## [Work instructions]
Using the text on Israeli militarism, explain why militarism is said to leave people unable to "see" others as equals. Answer in one to three sentences.

## [Text shown]
In turn, Israeli militarism makes us unable to “see” others — that is, unable to recognize them as human, and all that being human entails: vulnerability, sensibility and complexity.
Illouz further states that with militarization comes “the habit of domination” — the hardening of a collective attitude in which exerting power over the weaker elements of society becomes the norm. It unpicks our ability to see others as equal to us and, consequently, as deserving of equal treatment.
And indeed, in every direction one looks in Israel, the lack of compassion is appallingly evident in the way the disadvantaged are treated. Palestinians are alternately locked up in their own homes, and have their houses pulled down around them. Palestinian children languish in Israeli military prisons. Poor families are evicted and their houses demolished to make way for luxurious apartment blocks. Holocaust survivors live in abject poverty. Asylum seekers who have fled genocide, torture and persecution are detained indefinitely and/or deported to their deaths (even news of those deaths is greeted with glee). Families living below the breadline are eroded by a faceless, nightmarish excuse for a welfare system where apathy, not accountability, dictates the terms. And, as Illouz and others have experienced, even the sick fail to inspire compassion in those whose job is to care for them.

## [Data shown]
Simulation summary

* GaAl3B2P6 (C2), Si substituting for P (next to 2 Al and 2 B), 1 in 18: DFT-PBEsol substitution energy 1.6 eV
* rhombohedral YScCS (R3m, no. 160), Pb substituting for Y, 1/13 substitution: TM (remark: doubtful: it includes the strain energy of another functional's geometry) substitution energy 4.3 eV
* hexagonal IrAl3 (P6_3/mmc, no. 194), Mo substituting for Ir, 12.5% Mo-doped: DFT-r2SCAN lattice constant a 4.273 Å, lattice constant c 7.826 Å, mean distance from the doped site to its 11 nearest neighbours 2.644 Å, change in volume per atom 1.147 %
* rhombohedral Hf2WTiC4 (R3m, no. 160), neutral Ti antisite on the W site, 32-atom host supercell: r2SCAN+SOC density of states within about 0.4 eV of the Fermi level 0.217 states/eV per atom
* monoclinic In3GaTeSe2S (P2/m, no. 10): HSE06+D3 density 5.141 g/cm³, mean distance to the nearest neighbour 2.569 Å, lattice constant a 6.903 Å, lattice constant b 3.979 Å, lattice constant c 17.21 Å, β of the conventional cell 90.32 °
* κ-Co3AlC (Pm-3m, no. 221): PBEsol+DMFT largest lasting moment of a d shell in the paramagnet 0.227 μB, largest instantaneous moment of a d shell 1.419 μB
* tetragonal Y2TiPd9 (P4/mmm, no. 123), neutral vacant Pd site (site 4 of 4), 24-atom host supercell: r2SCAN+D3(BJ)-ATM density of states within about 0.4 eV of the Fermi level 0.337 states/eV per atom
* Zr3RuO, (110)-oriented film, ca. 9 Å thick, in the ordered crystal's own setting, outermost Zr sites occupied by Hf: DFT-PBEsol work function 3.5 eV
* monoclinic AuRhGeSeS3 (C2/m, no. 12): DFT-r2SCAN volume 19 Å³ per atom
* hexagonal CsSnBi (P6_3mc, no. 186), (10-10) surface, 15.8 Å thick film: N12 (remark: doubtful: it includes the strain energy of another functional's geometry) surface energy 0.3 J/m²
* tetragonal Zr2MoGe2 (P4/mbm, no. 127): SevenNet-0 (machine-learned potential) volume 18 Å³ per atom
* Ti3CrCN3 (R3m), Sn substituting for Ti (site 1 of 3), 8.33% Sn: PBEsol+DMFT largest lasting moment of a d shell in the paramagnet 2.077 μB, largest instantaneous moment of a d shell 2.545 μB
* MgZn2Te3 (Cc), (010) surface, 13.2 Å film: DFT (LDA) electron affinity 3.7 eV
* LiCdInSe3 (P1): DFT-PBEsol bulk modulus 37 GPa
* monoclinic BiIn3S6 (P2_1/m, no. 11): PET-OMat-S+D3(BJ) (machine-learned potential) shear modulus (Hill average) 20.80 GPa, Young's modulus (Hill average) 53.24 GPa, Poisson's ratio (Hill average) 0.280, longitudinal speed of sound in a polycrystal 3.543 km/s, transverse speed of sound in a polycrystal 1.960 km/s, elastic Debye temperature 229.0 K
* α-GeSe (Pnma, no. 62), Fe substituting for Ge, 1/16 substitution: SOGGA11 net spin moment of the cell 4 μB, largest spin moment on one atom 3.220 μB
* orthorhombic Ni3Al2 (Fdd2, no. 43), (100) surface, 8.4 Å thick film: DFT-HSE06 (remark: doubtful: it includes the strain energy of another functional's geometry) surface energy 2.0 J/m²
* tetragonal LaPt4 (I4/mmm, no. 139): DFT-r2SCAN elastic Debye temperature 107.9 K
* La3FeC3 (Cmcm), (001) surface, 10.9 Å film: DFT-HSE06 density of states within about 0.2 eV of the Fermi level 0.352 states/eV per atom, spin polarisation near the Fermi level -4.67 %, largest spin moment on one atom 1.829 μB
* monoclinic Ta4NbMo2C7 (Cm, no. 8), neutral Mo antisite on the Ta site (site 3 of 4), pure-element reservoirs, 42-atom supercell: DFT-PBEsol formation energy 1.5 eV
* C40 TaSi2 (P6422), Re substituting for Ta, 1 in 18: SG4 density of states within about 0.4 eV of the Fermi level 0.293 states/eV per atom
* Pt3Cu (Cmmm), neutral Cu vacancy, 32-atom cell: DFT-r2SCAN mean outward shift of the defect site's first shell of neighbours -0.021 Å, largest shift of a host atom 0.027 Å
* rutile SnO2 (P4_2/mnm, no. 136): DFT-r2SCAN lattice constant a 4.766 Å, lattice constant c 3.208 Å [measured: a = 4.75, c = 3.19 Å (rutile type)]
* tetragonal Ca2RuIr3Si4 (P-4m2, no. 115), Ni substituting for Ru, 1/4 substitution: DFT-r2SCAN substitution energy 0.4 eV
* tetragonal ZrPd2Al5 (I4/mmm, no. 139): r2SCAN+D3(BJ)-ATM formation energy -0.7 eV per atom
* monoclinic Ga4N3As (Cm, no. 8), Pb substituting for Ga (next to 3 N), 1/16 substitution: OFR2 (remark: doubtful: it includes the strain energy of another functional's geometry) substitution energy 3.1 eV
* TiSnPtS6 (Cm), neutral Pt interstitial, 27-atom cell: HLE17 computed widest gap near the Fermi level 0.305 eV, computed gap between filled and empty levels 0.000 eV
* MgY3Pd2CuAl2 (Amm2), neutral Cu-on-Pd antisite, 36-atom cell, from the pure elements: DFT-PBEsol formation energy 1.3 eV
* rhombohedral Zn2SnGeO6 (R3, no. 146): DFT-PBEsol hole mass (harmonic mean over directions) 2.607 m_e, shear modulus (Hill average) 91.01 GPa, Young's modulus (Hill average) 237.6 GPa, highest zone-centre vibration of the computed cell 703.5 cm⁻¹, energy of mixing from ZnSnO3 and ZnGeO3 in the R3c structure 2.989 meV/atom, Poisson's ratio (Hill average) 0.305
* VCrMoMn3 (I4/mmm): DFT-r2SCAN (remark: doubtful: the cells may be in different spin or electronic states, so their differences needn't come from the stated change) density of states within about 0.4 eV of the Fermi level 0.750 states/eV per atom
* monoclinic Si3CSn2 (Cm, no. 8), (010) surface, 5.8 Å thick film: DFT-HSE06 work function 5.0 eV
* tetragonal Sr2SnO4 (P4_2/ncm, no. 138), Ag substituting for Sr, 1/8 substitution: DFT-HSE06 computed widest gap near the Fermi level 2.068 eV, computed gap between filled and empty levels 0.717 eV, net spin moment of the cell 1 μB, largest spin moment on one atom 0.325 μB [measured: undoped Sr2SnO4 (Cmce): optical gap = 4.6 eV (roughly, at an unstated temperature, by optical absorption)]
...
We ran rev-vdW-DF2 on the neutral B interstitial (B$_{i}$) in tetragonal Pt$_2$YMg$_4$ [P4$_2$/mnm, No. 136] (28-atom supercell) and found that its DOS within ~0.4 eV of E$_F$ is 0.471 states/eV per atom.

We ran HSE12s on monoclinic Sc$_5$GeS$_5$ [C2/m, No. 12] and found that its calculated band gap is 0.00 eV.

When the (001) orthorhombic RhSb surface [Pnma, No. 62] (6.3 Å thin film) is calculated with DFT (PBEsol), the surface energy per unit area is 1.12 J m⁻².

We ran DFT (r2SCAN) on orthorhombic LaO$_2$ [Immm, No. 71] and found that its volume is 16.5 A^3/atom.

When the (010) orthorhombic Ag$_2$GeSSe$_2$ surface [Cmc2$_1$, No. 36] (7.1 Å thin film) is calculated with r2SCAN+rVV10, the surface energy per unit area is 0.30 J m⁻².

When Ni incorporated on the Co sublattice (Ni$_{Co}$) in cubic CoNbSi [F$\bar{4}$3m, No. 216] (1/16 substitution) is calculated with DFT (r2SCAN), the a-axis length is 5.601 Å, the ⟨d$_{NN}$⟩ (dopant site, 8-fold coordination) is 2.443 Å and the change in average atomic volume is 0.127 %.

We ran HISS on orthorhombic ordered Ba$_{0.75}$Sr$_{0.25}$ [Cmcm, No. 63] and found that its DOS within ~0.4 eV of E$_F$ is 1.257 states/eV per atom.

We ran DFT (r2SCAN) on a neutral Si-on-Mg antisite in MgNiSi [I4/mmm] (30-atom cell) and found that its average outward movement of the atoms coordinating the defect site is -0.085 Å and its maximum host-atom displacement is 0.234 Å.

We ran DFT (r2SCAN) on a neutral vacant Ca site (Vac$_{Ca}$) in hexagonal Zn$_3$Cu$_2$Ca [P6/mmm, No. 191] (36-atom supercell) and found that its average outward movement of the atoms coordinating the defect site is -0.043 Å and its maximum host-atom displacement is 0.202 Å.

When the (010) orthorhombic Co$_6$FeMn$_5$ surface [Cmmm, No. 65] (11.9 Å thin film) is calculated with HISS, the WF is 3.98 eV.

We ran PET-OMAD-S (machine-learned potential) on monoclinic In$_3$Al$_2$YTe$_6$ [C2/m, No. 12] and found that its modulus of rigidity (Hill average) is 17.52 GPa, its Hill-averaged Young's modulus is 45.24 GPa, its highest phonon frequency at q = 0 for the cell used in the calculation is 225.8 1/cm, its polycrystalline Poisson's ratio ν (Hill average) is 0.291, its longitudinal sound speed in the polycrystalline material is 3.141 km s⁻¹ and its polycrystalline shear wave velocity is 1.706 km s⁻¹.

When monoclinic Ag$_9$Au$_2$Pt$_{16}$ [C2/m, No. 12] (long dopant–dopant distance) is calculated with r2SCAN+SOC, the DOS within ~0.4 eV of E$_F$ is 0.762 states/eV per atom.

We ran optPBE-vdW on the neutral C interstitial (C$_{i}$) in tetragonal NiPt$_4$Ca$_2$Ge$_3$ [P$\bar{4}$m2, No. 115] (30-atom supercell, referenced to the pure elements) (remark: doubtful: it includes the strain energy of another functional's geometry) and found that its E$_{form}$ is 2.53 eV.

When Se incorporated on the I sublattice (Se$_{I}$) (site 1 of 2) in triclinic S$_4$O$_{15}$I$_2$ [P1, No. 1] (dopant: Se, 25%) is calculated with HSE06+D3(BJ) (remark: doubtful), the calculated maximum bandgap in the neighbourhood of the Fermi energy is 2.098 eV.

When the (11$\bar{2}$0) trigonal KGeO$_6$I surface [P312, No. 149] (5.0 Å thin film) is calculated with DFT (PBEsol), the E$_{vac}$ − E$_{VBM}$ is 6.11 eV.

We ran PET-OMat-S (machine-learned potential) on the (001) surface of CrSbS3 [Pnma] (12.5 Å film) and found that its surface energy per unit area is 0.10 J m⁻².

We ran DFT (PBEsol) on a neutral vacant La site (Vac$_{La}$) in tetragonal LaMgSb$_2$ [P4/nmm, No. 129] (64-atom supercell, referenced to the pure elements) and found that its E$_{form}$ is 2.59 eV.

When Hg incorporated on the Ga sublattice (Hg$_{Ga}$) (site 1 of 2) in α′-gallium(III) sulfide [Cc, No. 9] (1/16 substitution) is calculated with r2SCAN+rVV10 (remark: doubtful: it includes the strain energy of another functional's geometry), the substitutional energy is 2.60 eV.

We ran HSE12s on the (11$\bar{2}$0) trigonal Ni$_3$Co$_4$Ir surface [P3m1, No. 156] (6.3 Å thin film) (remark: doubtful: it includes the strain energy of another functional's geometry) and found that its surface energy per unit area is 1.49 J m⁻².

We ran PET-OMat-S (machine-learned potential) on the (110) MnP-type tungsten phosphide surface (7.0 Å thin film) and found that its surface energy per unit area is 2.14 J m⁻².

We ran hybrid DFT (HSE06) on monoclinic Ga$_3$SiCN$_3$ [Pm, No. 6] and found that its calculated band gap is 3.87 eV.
--
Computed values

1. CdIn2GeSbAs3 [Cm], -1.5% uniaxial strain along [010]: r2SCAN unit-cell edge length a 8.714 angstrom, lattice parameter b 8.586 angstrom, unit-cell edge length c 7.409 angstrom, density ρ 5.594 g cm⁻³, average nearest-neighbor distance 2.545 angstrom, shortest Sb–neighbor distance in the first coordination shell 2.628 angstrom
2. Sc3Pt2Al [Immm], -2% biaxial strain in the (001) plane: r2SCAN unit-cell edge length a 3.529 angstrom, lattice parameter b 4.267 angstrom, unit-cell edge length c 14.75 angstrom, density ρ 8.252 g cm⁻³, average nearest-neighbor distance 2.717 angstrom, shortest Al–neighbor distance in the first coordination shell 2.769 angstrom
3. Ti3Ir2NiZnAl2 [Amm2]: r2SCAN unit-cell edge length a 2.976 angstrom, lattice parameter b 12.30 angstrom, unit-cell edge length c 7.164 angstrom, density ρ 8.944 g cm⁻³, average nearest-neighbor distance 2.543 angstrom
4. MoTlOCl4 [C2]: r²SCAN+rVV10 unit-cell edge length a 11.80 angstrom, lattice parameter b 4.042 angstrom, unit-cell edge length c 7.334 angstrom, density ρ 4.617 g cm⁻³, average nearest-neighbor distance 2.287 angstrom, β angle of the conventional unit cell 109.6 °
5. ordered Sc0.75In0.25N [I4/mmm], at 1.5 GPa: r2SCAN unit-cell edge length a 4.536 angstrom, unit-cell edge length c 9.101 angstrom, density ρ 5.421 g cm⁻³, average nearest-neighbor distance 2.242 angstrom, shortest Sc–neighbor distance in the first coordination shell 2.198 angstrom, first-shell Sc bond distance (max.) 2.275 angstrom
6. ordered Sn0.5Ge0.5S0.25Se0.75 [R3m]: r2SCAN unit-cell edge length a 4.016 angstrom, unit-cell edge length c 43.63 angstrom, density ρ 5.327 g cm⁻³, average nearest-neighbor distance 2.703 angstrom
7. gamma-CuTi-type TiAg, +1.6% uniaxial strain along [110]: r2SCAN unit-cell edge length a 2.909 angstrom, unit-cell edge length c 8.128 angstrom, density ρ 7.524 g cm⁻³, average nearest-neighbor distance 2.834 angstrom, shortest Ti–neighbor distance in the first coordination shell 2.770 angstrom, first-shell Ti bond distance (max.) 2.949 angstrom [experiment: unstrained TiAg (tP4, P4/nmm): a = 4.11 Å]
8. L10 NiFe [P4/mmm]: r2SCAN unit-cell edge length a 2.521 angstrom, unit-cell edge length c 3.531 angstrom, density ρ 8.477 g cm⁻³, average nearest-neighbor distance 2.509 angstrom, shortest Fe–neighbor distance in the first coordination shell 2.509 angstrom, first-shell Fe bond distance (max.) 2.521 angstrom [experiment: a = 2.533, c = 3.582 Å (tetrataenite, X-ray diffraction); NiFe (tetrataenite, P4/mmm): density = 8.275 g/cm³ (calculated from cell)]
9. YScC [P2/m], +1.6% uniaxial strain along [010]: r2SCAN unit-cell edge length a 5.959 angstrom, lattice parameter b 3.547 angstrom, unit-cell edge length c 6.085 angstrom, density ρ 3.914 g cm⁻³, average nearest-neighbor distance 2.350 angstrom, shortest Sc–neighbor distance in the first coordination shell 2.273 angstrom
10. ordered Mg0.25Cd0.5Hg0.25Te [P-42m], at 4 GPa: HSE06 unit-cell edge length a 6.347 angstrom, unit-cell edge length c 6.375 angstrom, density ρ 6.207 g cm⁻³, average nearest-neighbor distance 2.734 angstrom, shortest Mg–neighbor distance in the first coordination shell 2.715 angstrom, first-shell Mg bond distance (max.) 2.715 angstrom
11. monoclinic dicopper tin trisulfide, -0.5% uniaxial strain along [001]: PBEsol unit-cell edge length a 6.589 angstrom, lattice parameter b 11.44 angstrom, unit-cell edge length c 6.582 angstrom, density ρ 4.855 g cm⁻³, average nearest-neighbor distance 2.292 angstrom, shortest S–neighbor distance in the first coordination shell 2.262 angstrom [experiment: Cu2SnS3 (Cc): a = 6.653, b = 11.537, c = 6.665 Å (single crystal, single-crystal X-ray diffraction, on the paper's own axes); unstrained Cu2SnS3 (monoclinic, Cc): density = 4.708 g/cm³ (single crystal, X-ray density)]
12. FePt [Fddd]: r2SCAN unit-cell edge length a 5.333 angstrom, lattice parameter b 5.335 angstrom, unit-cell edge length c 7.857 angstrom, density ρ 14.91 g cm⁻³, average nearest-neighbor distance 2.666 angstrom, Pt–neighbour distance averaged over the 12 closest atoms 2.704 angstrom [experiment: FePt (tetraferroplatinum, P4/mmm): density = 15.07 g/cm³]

## [Answer to the exercise]
According to Illouz, militarization brings "the habit of domination," a hardening of a collective attitude in which exerting power over the weaker elements of society becomes the norm. This unpicks the ability to see others as equal and, consequently, as deserving of equal treatment.